Masigela also testified that he made a duplicate copy of the docket and stored it securely at his office in Pretoria.
“I made a copy of the original docket, the missing docket," he said.
"I made a copy of it.
"And I put the other correspondences and the copies of the statements who are in both the original and the copy in the box and put them inside the storeroom, which is controlled.”
He said he clearly labelled the container to help future investigators.
“I marked that box with my name and on that box I wrote ‘Cradock Four’.
"Out of that box, it’s going to be easy for him to reconstruct the docket.”
Masigela later learnt that though the box was found, the duplicate docket itself could not be located.
On Monday, former apartheid mass murderer Eugene de Kock gave testimony, but Nomonde said his evidence left her with more questions than answers.
De Kock had been sentenced and spent about 20 years behind bars before being released on parole in 2015 for his role in apartheid-era crimes.
The 77-year-old said though he had no role in the actual killings of the Cradock Four, he had been part of the apartheid security system that hunted and killed "terrorists".
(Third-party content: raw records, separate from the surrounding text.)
Simulation summary

formula & symmetry & case & functional & volume [Å^3/atom] & measured \\
\hline
BeZnS$_2$ & P3m1 & under uniaxial strain of +2% in the [0001] direction & WC & 16.9 & - \\
C15 HfW$_2$ & Fd$\bar{3}$m & under uniaxial strain of -0.5% in the [111] direction & DFT (PBE) & 18.4 & unstrained HfW2 (Fd-3m): volume = 18.23 Å³/atom (diffraction) \\
ordered Al$_{0.5}$In$_{0.5}$Sb & P$\bar{4}$m2 & - & DFT (PBEsol) & 31.8 & - \\
KSe$_3$Br & R3m & - & DFT (PBEsol) & 32.9 & - \\
LiAlSi & F$\bar{4}$3m & - & AM05 & 17.3 & volume = 17.38 Å³/atom (diffraction) \\
AlB2-type HfB$_2$ & - & under uniaxial strain of -2.4% in the [0001] direction & PET-OMAD-S (machine-learned potential) & 9.6 & unstrained HfB2 (P6/mmm): volume = 9.90 Å³/atom (diffraction) \\
wurtzite ZnO & P6$_3$mc & (0001) biaxial strain, ε = +1% & DFT (PBEsol) & 11.9 & unstrained ZnO (P63mc): volume = 11.90 Å³/atom (293 K, diffraction) \\
ordered AlAs$_{0.5}$P$_{0.5}$ & P$\bar{4}$m2 & periodic 4/4 multilayer & GFN1-xTB (tight binding) & 21.5 & - \\
ordered Ge$_{0.5}$Si$_{0.5}$C & R3m & (0001) biaxial strain, ε = +2% & GFN1-xTB (tight binding) & 12.6 & - \\
calcite-type AlBO$_3$ & - & - & DFT (PBEsol) & 7.9 & volume = 7.91 Å³/atom (diffraction) \\
ordered Mg$_{0.75}$Zn$_{0.25}$Se & Cm & - & PBE+D3 & 25.7 & - \\
cubic BaF2 & Fm-3m & at 8 GPa & PET-OMAD-S (machine-learned potential) & 17.5 & BaF2 (Fm-3m) at ambient pressure: volume = 19.86 Å³/atom (diffraction) \\
cubic Laves phase HfMo$_2$ & - & - & PET-OMat-S (machine-learned potential) & 18.1 & volume = 18.13 Å³/atom (diffraction) \\
B2 ScRh & - & - & PET-OMAD-S (machine-learned potential) & 16.1 & volume = 16.45 Å³/atom (diffraction) \\
zinc-blende InP & F-43m & +1.2% uniaxial strain along [110] & PET-MAD-S 1.6 (machine-learned potential) & 25.8 & unstrained InP (F-43m): volume = 25.27 Å³/atom (diffraction) \\
C & R$\bar{3}$m & under an applied pressure of 1 GPa & rev-vdW-DF2 & 8.7 & C (Fd-3m) at ambient pressure: volume = 5.67 Å³/atom (diffraction) \\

De Kock, former commander of the notorious Vlakplaas, said he understood a terrorist to be “any person who attacks structures that are central to the government of the state, such as electricity, water, senior personnel, or acts against the police, the government, or similar structures".
When asked if the Cradock Four had been seen as terrorists, De Kock said: “Not one single one. They were civilians. That is it."
De Kock also said: 'I'm also not aware of any testimony, statement or document that suggests I had any involvement whatsoever with the murder or planning of the murders of the Cradock Four."
He said he also told Van Zyl that a weapon used in an operation involving the Cradock Four could not be trusted to be altered.
He said it should be thrown into the sea because it had been used in a serious crime.
De Kock was then heckled and interrupted by the defence, who repeatedly questioned his relevance.
He said he wanted to tell the full story and that everything must come out, while flatly denying any involvement in the killing of the Cradock Four.
He added that the directives to kill during apartheid came straight from the top, naming former President PW Botha.